**TASK OBJECTIVE**
Check the three statements below against the text on class waivers in employment arbitration agreements, answering each with yes or no and an exact quotation of the words that decide it.
1. Epic's arbitration agreement let employees bring wage and hour claims as a class.
2. The 11th Circuit was among the courts that permitted mandatory class waivers.
3. Epic petitioned the Supreme Court in September 2017.

**TEXT EXCERPT**
*-*-*
Epic—like many other employers—required its employees to sign an arbitration agreement that mandated resolution of wage and hour claims on an individual basis, as opposed to pursuing those claims in a class or collective action. The company moved to dismiss the lawsuit and compel arbitration, but the federal court of appeals sided with the NLRB’s same decision-making. It held that class and collective action waivers violate Section 7 of the NLRA, ruling that collective or class legal proceedings fit well within the ordinary understanding of “concerted activities.”

However, other federal courts of appeal maintained the position that the FAA and NLRA did not conflict with each other and permitted mandatory class waivers, including the 5th Circuit (hearing cases from Texas, Louisiana, and Mississippi), the 2nd Circuit (New York, Connecticut, and Vermont), and the 11th Circuit (Alabama, Georgia, and Florida). Meanwhile, the 9th Circuit Court of Appeals (California, Washington, Arizona, Nevada, Oregon, Hawaii, Idaho, Montana, and Alaska) sided with the NLRB’s position and ruled that class waivers were unenforceable, creating a massive circuit split in the country.

Epic petitioned the Supreme Court to take the case in September 2016, arguing that its arbitration waiver was consistent with the NLRA and that the Court should resolve the split. As things stood, employers with multi-state operations often could not maintain consistent policies and practices, and many employers didn’t know whether they could legally require class waivers to be signed. The Supreme Court agreed to hear the case and combined it with several of the cases mentioned above.

Supreme Court: FAA And NLRA Are Harmonious, Mandatory Class Waivers Stand

The issue for the Supreme Court to consider boiled down to one question: did employment arbitration agreements containing class and collective action waivers violate the NLRA, or are they permitted by virtue of the FAA?
*-*-*
**SOURCE DATA**
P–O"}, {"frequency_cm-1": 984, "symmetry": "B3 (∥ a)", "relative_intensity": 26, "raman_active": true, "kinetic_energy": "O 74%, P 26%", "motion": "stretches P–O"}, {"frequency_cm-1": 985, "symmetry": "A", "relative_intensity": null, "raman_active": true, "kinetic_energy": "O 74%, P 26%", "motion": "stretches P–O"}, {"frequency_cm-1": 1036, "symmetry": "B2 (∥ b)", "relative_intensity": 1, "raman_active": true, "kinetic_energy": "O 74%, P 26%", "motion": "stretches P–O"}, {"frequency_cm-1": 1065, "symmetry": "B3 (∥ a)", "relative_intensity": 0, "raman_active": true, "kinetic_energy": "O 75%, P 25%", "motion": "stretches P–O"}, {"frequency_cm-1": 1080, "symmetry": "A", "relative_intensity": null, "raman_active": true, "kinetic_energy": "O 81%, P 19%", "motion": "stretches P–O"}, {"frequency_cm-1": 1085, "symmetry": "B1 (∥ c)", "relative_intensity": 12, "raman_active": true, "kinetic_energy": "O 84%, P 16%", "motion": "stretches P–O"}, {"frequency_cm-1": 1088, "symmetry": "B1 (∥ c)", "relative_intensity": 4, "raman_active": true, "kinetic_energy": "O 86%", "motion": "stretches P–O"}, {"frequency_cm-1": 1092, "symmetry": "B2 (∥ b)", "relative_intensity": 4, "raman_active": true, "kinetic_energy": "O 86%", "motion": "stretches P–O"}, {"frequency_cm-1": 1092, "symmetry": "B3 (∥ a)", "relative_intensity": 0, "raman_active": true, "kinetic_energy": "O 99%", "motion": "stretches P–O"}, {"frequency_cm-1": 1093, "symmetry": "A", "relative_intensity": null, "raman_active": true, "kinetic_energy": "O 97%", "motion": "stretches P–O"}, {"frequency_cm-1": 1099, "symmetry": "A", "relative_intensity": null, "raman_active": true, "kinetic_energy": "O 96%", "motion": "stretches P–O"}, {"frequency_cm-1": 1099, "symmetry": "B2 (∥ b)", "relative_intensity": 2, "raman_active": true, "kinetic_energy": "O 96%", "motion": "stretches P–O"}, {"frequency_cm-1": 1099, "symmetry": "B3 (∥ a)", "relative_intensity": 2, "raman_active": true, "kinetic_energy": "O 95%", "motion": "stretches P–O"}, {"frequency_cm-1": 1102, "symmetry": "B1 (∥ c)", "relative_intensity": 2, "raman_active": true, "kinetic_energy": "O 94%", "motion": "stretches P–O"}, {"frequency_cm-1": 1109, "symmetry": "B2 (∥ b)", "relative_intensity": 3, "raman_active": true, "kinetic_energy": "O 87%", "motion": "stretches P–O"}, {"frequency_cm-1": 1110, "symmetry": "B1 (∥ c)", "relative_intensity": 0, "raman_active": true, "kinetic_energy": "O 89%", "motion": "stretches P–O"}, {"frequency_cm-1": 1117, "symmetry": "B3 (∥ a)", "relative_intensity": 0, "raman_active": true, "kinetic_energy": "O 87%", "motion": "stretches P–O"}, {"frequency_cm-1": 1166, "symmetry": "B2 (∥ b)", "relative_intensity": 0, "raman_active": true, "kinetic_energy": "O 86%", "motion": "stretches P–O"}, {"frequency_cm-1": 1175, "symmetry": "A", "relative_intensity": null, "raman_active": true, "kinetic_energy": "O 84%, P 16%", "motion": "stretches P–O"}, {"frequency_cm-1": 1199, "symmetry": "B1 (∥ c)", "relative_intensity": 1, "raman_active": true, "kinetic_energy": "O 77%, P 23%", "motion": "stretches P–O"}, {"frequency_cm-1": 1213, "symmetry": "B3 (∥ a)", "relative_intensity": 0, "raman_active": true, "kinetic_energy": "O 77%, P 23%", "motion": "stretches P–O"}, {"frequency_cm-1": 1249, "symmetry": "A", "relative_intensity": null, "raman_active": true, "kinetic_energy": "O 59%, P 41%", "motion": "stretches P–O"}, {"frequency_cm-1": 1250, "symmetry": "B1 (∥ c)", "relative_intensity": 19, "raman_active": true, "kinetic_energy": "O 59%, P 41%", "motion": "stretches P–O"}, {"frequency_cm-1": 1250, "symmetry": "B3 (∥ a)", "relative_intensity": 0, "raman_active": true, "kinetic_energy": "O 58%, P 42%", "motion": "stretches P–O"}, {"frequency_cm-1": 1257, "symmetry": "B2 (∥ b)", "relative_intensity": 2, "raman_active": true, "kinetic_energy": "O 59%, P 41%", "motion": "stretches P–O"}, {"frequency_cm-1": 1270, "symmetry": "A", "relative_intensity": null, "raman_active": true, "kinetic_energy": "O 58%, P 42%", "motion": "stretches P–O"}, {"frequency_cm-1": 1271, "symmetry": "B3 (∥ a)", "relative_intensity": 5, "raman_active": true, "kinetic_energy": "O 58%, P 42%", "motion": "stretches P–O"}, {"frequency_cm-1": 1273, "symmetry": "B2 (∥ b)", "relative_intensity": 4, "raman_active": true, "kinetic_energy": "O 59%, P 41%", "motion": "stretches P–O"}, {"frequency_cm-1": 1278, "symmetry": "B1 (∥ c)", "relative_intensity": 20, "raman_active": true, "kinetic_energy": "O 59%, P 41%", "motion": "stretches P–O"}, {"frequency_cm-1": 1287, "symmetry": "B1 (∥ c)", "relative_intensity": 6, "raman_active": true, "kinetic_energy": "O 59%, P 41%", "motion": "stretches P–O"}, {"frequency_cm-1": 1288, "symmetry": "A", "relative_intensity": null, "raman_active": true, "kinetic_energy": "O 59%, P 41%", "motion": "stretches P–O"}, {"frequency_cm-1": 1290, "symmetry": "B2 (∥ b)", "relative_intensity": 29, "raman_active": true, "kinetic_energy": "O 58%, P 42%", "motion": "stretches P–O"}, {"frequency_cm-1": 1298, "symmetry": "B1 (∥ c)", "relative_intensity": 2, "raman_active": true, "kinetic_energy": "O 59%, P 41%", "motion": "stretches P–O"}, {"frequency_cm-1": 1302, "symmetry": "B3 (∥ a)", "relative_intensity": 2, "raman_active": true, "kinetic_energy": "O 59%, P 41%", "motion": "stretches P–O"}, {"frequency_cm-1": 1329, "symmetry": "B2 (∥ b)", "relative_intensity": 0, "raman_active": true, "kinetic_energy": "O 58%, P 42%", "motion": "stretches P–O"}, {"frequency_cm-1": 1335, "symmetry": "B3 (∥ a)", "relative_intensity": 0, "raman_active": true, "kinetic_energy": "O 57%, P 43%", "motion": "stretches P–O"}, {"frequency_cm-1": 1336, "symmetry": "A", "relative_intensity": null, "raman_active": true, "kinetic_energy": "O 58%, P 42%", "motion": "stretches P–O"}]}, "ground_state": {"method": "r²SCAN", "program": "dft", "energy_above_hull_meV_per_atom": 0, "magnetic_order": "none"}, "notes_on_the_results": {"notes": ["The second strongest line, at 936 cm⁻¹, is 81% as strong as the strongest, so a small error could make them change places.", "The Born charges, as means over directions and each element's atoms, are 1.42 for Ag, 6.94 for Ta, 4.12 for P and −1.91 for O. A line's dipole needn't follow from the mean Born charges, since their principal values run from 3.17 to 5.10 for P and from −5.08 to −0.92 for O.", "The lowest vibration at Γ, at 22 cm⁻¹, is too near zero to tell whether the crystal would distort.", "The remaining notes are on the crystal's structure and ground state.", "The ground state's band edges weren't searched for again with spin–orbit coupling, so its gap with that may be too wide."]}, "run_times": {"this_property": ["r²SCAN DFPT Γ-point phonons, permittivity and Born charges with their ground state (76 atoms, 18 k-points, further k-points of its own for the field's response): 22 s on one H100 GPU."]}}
*-*-*
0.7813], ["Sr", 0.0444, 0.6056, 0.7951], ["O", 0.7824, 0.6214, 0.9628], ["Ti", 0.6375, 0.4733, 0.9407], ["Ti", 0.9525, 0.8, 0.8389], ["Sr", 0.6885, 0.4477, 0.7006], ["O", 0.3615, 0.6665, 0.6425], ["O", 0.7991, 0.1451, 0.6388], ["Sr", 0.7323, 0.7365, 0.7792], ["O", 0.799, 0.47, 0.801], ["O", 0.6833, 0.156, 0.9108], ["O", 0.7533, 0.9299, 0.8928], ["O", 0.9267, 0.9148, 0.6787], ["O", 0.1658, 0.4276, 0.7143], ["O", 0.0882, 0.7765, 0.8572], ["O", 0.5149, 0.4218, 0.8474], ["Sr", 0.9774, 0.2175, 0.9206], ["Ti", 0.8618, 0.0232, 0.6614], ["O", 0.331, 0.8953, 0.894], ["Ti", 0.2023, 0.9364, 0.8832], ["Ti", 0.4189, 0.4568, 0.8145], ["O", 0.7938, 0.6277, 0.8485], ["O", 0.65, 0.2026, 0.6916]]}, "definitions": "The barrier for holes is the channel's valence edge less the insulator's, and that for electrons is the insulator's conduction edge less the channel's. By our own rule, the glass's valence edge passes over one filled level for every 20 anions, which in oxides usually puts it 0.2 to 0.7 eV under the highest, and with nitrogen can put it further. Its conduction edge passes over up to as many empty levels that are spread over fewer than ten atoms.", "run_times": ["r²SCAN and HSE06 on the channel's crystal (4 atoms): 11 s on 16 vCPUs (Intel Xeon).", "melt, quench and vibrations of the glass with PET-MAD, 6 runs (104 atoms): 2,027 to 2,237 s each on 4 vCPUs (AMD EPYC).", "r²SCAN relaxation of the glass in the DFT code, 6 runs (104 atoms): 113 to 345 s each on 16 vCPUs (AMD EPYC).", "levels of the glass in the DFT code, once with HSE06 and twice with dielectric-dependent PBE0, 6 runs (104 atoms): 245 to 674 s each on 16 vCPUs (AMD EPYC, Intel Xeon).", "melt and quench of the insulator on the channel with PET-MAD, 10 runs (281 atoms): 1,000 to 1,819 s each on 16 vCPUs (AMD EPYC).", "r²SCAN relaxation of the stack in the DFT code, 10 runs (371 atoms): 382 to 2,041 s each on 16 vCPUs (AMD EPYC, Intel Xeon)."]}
*-*-*
**RESPONSE**
1. No: "mandated resolution of wage and hour claims on an individual basis, as opposed to pursuing those claims in a class or collective action"
2. Yes: "permitted mandatory class waivers, including the 5th Circuit (hearing cases from Texas, Louisiana, and Mississippi), the 2nd Circuit (New York, Connecticut, and Vermont), and the 11th Circuit (Alabama, Georgia, and Florida)"
3. No: "Epic petitioned the Supreme Court to take the case in September 2016"